Black and White from Colour Images – Part 2 – Digital Photography Tip of the Week

Last week I began my discussion of black and white digital photography. This week I will further that discussion by talking about the first two methods of converting your digital photographs to black and white, or more specifically, monochrome. For the sake of simplicity, I will use black and white in my text, but even traditional wet darkroom methods had ways of introducing a color tint or tone into an image, so monochrome is a better descriptor for the final images.

The two methods of black and white conversion I will discuss this week are desaturating the image and converting to grayscale.

Saturation refers to the intensity of the colour in your photograph. An image with bright colors have high saturation while image with pastel colors have low saturation. If you remove all the colour saturation in the image, you end up with a photo that looks like a black and white image.
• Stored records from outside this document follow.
A fitted model's guesses for materials that may not exist (not calculations)

Calculations on amorphous 65SiO₂-35SnO₂ (mol%) with ML-r²SCAN+rVV10 (remark: a learned potential made the glass) yield a ΔE_f of -2.48 eV atom⁻¹.
With ML-r²SCAN+rVV10, we obtain for amorphous 54.5SiO₂-40.8BaO-4.7Ga₂O₃ (mol%) (remark: a learned potential made the glass) a ΔE_f of -3.07 eV atom⁻¹.
Calculations on amorphous Si76Ni14Al10 oxide with ML-r²SCAN+rVV10 (remark: a learned potential made the glass) yield a ΔE_f of -2.88 eV atom⁻¹.
With ML-r²SCAN+rVV10, we obtain for amorphous Zn66Ga24S10 oxide (remark: a learned potential made the glass) a ΔE_f of -1.79 eV atom⁻¹.
With ML-r²SCAN+rVV10, we obtain for amorphous As₂₈Sb₂₉In₁₅Ge₂₈ (remark: a learned potential made the glass) a ΔE_f of 0.02 eV atom⁻¹.
Calculations on amorphous Si47Al30Ni23 oxide with ML-r²SCAN+rVV10 (remark: a learned potential made the glass) yield a ΔE_f of -2.82 eV atom⁻¹.
Calculations on amorphous La66Al27Hf7 oxide with ML-r²SCAN+rVV10 (remark: a learned potential made the glass) yield a ΔE_f of -3.61 eV atom⁻¹.
With ML-r²SCAN+rVV10, we obtain for amorphous 80.2TiO₂-19.8B₂O₃ (mol%) (remark: a learned potential made the glass) a ΔE_f of -3.03 eV atom⁻¹.
Calculations on amorphous 74SiO₂-26WO₃ (mol%) with ML-r²SCAN+rVV10 (remark: a learned potential made the glass) yield a ΔE_f of -2.70 eV atom⁻¹.
Calculations on amorphous Si₀.₇₁Zr₀.₂B₀.₀₉O₀.₈₉₇N₀.₇₀₅ with ML-r²SCAN+rVV10 (remark: a learned potential made the glass) yield a ΔE_f of -2.14 eV atom⁻¹.
With ML-r²SCAN+rVV10, we obtain for amorphous Ga₁₄Te₅₁In₃₅ (remark: a learned potential made the glass) a ΔE_f of -0.33 eV atom⁻¹.
Calculations on amorphous B₅₇H₄₃ (mass density 2.788 g cm⁻³) with ML-r²SCAN+rVV10 (remark: a learned potential made the glass) yield a ΔE_f of 0.21 eV atom⁻¹.
With ML-r²SCAN+rVV10, we obtain for amorphous Sn43Zr30In27 oxide (remark: a learned potential made the glass) a ΔE_f of -2.35 eV atom⁻¹.
With ML-r²SCAN+rVV10, we obtain for amorphous Si₀.₄₉B₀.₂₆Al₀.₂₅O₁.₃₈N₀.₂₄₃ (remark: a learned potential made the glass) a ΔE_f of -2.58 eV atom⁻¹.
With ML-r²SCAN+rVV10, we obtain for amorphous 90.7ZrO₂-9.3Ta₂O₅ (mol%) (remark: a learned potential made the glass) a ΔE_f of -3.55 eV atom⁻¹.
Calculations on amorphous 50SiO₂-43.6TiO₂-6.4Al₂O₃ (mol%) with ML-r²SCAN+rVV10 (remark: a learned potential made the glass) yield a ΔE_f of -3.09 eV atom⁻¹.
Calculations on amorphous Zn66Sn17In17 oxide with ML-r²SCAN+rVV10 (remark: a learned potential made the glass) yield a ΔE_f of -1.64 eV atom⁻¹.
Calculations on amorphous Ge₄₁S₃₃Te₂₆ with ML-r²SCAN+rVV10 (remark: a learned potential made the glass) yield a ΔE_f of -0.09 eV atom⁻¹.
With ML-r²SCAN+rVV10, we obtain for amorphous Si₀.₆₃Zr₀.₂₈La₀.₀₉O₁.₄₂₂N₀.₃₅₅ (remark: a learned potential made the glass) a ΔE_f of -2.80 eV atom⁻¹.
With ML-r²SCAN+rVV10, we obtain for amorphous Hf₅₆N₄₄ (mass density 2.644 g cm⁻³) (remark: a learned potential made the glass) a ΔE_f of -1.47 eV atom⁻¹.
Calculations on amorphous Ga56N31C13 at 2.411 g/cm³ with ML-r²SCAN+rVV10 (remark: a learned potential made the glass) yield a ΔE_f of -0.18 eV atom⁻¹.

To desaturate an image in Adobe Photoshop Elements 4.0 , from the menu choose Enhance => Adjust Color => Adjust Hue/Saturation (CTRL-U). Then, simply drag the saturation slider all the way to the left. The same shortcut works in Adobe Photoshop CS2 , but the menu location is different. In CS2, use Image => Adjustments => Hue/Saturation. However, in order to preserve image data, I prefer to create an adjustment layer using Layer => New Adjustment Layer => Hue Saturation. Again, simply slide the Saturation slider to the left. Using desaturation to remove the colour from a photograph affects the red, green and blue channels equally.

Converting to grayscale is a very simple process, but it changes the data in your image. If you are converting to grayscale, you probably don’t need the color data anyway. When converting to grayscale, Photoshop places more emphasis on some channels than others, in the proportions of 30% Red, 59% Green and 11% Blue. This provides a more natural conversion of your photograph and more closely resembles what we expect to see.

dptotw-bwexamples.gif

The example above shows four colors in the first row, red, green, blue and yellow. All four have the same brightness (or luminance). The second row is the same four colors, only this time they have been desaturated. Because they are of the same brightness, once desaturated, they look the same. Finally, the third row is the same colors but this time they have been converted to grayscale. As you can see, There is an obvious difference.How do you know when to use which method. Using the desaturate creates a very flat image that is rarely, if ever, very impressive. Converting to grayscale is the obvious better choice. It should yield acceptable results, most of the time. Is the best choice? If you are using Adobe Photoshop Elements , it is. If you are using another program, such as Microsoft Digital Image Suite or Adobe Photoshop CS2 , there are still better ways.

Next week I will talk about using Channel Mixer to convert you colour photographs to black and white masterpieces.

The digital photography tip of the week is written by the PCIN Assistant Editor, Chris Empey. Chris is a long time photographer and is currently the President of the Niagara Falls Camera Club. You can see more of his photography at his Photo of the Day website. If you have a tip to send Chris, or a question about digital photography he can address in the newsletter, send it to chris@pcin.net.

Comments 2

  • Dear Chris,

    You did not say how to convert to a greyscale image but looking in the help area it stated to click on “Enhance>Adjust Color>Remove Color” to convert to greyscale in Photoshop Elements II.

    Having created an image using the “Desaturated” method and also the “Greyscale” method, and saving each, I cannot see any difference at all. In fact both files turned out the same size also.

    Am I doing something wrong?

    Thanks,

    Cameron

  • Hello Cameron,

    It sounds as though the remove color command in PS Elements II is desaturating the image, not converting it to grayscale. I am sorry but I do not have a copy of Elements II to test with however, if you use the image from the article of the three squares, and try both methods, and compare the change in the top row to the two examples I provided, that should provide you answer.

    In the new versions of Elements/CS2, you can convert the image to grayscale using the Image=>Mode=>Grayscale command.